There’s John Bechdol, a walk-on offensive lineman who helped anchor the line his senior year. And Adam Jenkins, the tight end who pulled his hamstring mid-season and was supposed to be out the entire year, only to return the following week and play through the pain.
“I’m tremendously proud of this senior class,” said a visibly emotional Harvard coach Tim Murphy after the game. “They made a goal to make this happen nine months ago and were unwavering in their commitment to see it through.”
People always say perspective comes with distance—that you can never fully appreciate accomplishments until the emotion of the moment has faded away.
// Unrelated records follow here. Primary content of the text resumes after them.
Relaxed surfaces of Y2Ti2O7 (Fd-3m)

Miller indices refer to the conventional cell with roughly a = 10.1 Å. A slab's termination, or an adsorbate's site, needn't be the most stable one. Unless it was free, the lattice is the bulk crystal's, which may come from another functional.

A (531) slab (84 O, 24 Ti and 24 Y atoms), relaxed in r2SCAN with the first 50 atoms held:
132
Lattice="12.3633 0 0 -2.0605 12.1903 0 0 0 26.3909" pbc="T T F"
O 7.025 4.512 11.236
O -0.843 8.596 11.198
O 3.278 11.858 11.315
O 6.556 1.963 11.508
O 11.52 0.237 11.625
O 10.303 5.921 11.702
Y 4.121 1.741 11.916
Ti 10.303 1.741 11.916
O 4.495 5.795 11.935
Y 3.091 7.837 11.916
Y 9.272 7.837 11.916
O 1.687 9.879 11.897
O 8.242 9.752 12.129
O 9.085 3.246 12.206
O 1.687 1.52 12.323
O 2.904 3.815 12.516
O 7.025 7.077 12.633
O -0.843 11.162 12.595
Ti 1.03 3.309 12.769
Ti 7.212 3.309 12.769
Ti 0 9.404 12.769
Y 6.182 9.404 12.769
O 0.843 7.646 12.943
O 5.338 11.73 12.905
O 11.52 2.802 13.022
O 0.374 5.098 13.214
O 5.338 3.371 13.331
O 4.121 9.056 13.409
O 9.929 0.823 13.603
Ti 4.121 4.876 13.622
Y 10.303 4.876 13.622
O 10.677 8.929 13.641
Y 3.091 10.971 13.622
Y 9.272 10.971 13.622
O 4.121 0.697 13.835
O 2.904 6.381 13.913
O 7.868 4.654 14.03
O 9.085 6.95 14.222
O 7.399 2.106 14.301
O 0.843 10.212 14.339
Y 2.061 0.348 14.475
Ti 8.242 0.348 14.475
Ti 1.03 6.443 14.475
Ti 7.212 6.443 14.475
O 1.217 2.675 14.611
O 7.025 10.781 14.649
O 5.338 5.937 14.728
O 6.556 8.233 14.921
O -0.843 6.506 15.038
O 0 0 15.115
O 11.455 2.35 7.806
Y 12.162 0.356 7.94
O -0.492 8.002 8.345
O 8.201 11.958 8.261
O 2.112 12.151 8.401
O 1.789 3.639 8.515
O 6.584 9.316 8.546
Y 1.598 8.225 8.586
O 8.251 3.544 8.712
Y 2.841 1.636 8.818
Y 9.309 1.671 8.839
O 7.1 0.947 9.206
Ti 0.006 3.413 9.161
O 3.316 9.552 9.162
O 11.485 5.02 9.303
O 0.725 9.952 9.369
O 5.276 5.31 9.484
Ti -1.207 9.209 9.505
Ti 5.173 9.336 9.526
O -1.686 11.1 9.513
O 0.779 1.437 9.583
Y 6.323 3.249 9.58
O 9.401 8.808 9.75
Y 8.059 10.5 9.898
Ti 2.073 11.133 9.878
O 4.154 2.785 9.976
Y 9.304 4.767 10.142
O 7.928 6.614 10.211
O 2.023 6.784 10.18
O 10.711 2.684 10.285
Y 3.184 4.755 10.328
O 2.892 0.255 10.569
O 5.822 10.582 10.679
Ti 6.276 6.256 10.831
O 5.192 8.022 10.817
Ti 7.159 0.273 10.892
O 9.058 0.714 10.881
O 0.882 3.993 10.937
Ti 0.947 0.202 11.123
Y 0.039 6.094 11.132
Y 11.334 1.943 15.185
Y 5.207 2.076 15.271
O 3.643 3.95 15.278
Ti 10.332 8.046 15.266
O 6.482 0.047 15.506
O 10.378 3.914 15.563
Y 4.111 8.092 15.624
O 9.086 9.492 15.605
O 1.609 7.872 15.68
O 1.138 5.163 15.951
Ti 1.071 9.555 16.01
O 2.851 10.144 16.117
O 9.199 1.366 16.217
Y 8.186 3.57 16.194
O 3.001 1.6 16.309
O -0.782 9.066 16.343
Ti 7.138 9.429 16.347
Ti 2.078 3.598 16.354
O 7.417 5.778 16.352
O 6.171 3.236 16.759
O 5.351 9.858 16.781
O 0.214 11.313 16.807
Y 4.821 5.027 16.917
Y 11.387 5.215 16.926
Y 10.232 10.833 16.903
O 10.02 7.076 16.995
Ti 4.278 11.391 17.12
O 11.616 0.772 17.189
O 4.308 6.961 17.283
O 0.114 3.257 17.525
O 8.005 10.932 17.506
Ti 8.467 6.493 17.627
O 7.58 8.177 17.62
Ti 2.99 0.5 17.738
Ti 9.508 0.447 17.842
O 3.006 3.986 17.763
O 2.674 12.178 17.938
O 9.218 4.843 18.005
O 7.694 0.054 18.055
Ti -0.193 1.758 18.527
O 1.472 0.923 18.83
O 10.438 1.43 19.194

And then sometime later—a day maybe, a week, a year?—you can look back and truly understand what took place.
But this senior class needs no distance. Their accomplishments need no interpretation. All you need to know is one number: 33.
That’s 33 wins compared to just six losses. That’s 33 times over the past four years that the sounds of “Ten Thousand Men of Harvard” have blared out from the Crimson locker room. You don’t need to wait for perspective. Everything they’ve done speaks for itself.
“We knew that as a senior class we had to do something our senior year,” Fitzpatrick said. “It’s great to have rings on our finger and go 9-0 and have that experience our freshman year, but it was what we were going to do our senior year that would decide how we were going to be remembered.
It’s the most successful four-year stretch in the modern era of Harvard football.
When Fitzpatrick and Edwards and Everett and all the rest arrived on campus in the summer of 2001 no one could have expected this. But this group of seniors made this team their own. They bonded immediately and took it upon their shoulders to elevate Harvard football to the next level.
Two Ivy championships, two perfect seasons and four victories over Yale later, it’s safe to say mission accomplished.
“It’s going to be very tough for me to say goodbye to these guys,” Murphy said.
Anyone who watched Harvard football this year feels the same way.